◆ **TASK TO COMPLETE**
Look through the listing below and give the number of lines in which "band" occurs, nothing more.

= = = = = = =

Computed values

## LaBiZrS5 (space group P2_1/c, #14), non-spin-polarized
r²SCAN+rVV10 results
volume: 22.2 Å³/atom

## YC3N5 (space group P-1, #2)
the learned potential PET-MAD, at its own relaxed structure and not DFT's results
volume in a learned potential, at its own relaxed structure: 10.15 Å³ per atom
formation energy in a learned potential, at its own relaxed structures: -0.500 eV per atom
energy above rivals in a learned potential, at its own relaxed structures: 82 meV per atom

## NbOF (space group P4/mmm, #123)
r²SCAN results
energy of formation: -2.76 eV/atom

## BaCr2As2 (space group I4/mmm, #139)
r²SCAN results
net moment: 0.00 μB/atom

## NaPd2Pb (space group Fm-3m), (110) surface
r²SCAN+rVV10 results
surface energy: 0.72 J/m2

## Ti3Mn6Al2Si2 (space group R-3m)
GGA-PBEsol results
bulk modulus: 204 GPa

## Zr2TiN (space group Immm, #71)
r²SCAN results
bulk modulus: 148 GPa

## LaCrC2 (space group P6_3/mmc, #194)
r²SCAN results
density: 6.63 g/cm³
energy above competing phases: 183 meV/atom
cohesive energy: 5.74 eV/atom
states at Fermi level: 0.46 per eV per atom

## Ba2CrMn3P4 (space group P4_2/mcm, #132)
r²SCAN results
remark: the magnetic order is undecided
net moment: 0.00 μB/atom

## WPt3 (space group I4/mmm, #139)
r²SCAN results
density: 21.02 g/cm³
energy above competing phases: 54 meV/atom
cohesive energy: 6.50 eV/atom
states at Fermi level: 0.67 per eV per atom

## Mn2Zn3Sb4 (space group P-3m1, #164)
r²SCAN+rVV10 results
net moment: 0.92 μB/atom

## Be4SiN4 (space group P2/m, #10)
r²SCAN results
shear modulus: 158 GPa
Young's modulus: 387 GPa

## VCuSi (space group P2_1/c, #14)
r²SCAN results
remark: the magnetic order is undecided
net moment: 0.04 μB/atom

## Hf2Zr2Mn3 (space group P6/mmm, #191)
r²SCAN results
shear modulus: 53 GPa
Young's modulus: 133 GPa

## GaCrMoTe4 (space group R3m, #160)
r²SCAN+rVV10 results
remark: the magnetic order is undecided
largest atomic moment: 3.43 μB
magnetisation: 0.19 T
size of the spin polarisation at Fermi level: 85 %
lead of parallel spins over the best other order: -6 meV per magnetic atom

## SbAs (space group P2/m, #10)
r²SCAN+rVV10 results
calculated band gap: 0.00 eV
observed: SbAs (R3m): band gap 0 eV (metallic, no gap)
Hf2ZrCN2 (P-3m1, trigonal), +2% uniaxial strain along [0001] by GGA-PBEsol → length of lattice vector a 3.203 Å, c lattice constant 8.041 Å, ρ 11.34 g/cc, mean nearest-neighbour distance 2.281 Å, shortest N–neighbor distance in the first coordination shell 2.281 Å, maximum first-shell N–neighbour separation r_max 2.295 Å
FePtPd (P3m1) by GGA-PBEsol (remark: not the ground state; doubtful: it includes the strain energy of another functional's geometry) → enthalpy of formation -0.09 eV/atom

= = = = = = =

◆ **TASK RESULT**
2